Car made complete trip using fuels made from sustainable sources
Mazda investigating alternative fuel sources to lower emissions
How do you make a Mazda MX-5 roadster more green without spoiling what makes it such a great sports car? By filling it up with fossil-free fuels. And then taking it to race tracks around the UK to show that it really works.
Mazda UK took the low-carbon MX-5 on a 1,600 km road trip around the UK that included laps on four different race tracks. One in each of the UK’s four countries.

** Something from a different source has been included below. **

Properties predicted by machine learning for known or invented materials (not simulated directly).

- PSU [P-3m1, No. 164]: ML-HSE06 estimated bandgap 0.0 eV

The fuel comes from Coryton, and it is made entirely from agricultural waste. Straw, crop waste, and other byproducts that aren’t fit for human or beast are transformed into sustainable road fuel. It’s Coryton’s second-generation de-carbonised fuel.
Using a completely stock MX-5, the team set off from Coryton’s HQ in Essex. The car drove to and completed laps at Anglesey Circuit in Wales, Oulton Park in England, Knockhill in Scotland, and Kirkistown in Northern Ireland on the week-long journey.
Coryton Director David Richardson said that “we’re delighted to have worked with Mazda UK on this project, which combined a great car with sustainable fuel to lower more than just lap times. As this challenge has shown, sustainable fuel is a real and credible player in our efforts towards net zero,”
Fossil-free fuels have the potential to help lower CO2 emissions from the existing fleet of vehicles, something electric and fuel-cell power can’t. This isn’t Mazda’s first motorsports experiment with alternative fuels. It has a Mazda2 powered by cooking oil and microalgae fats biodiesel that currently competes in the Super Taikyu Endurance Series in Japan.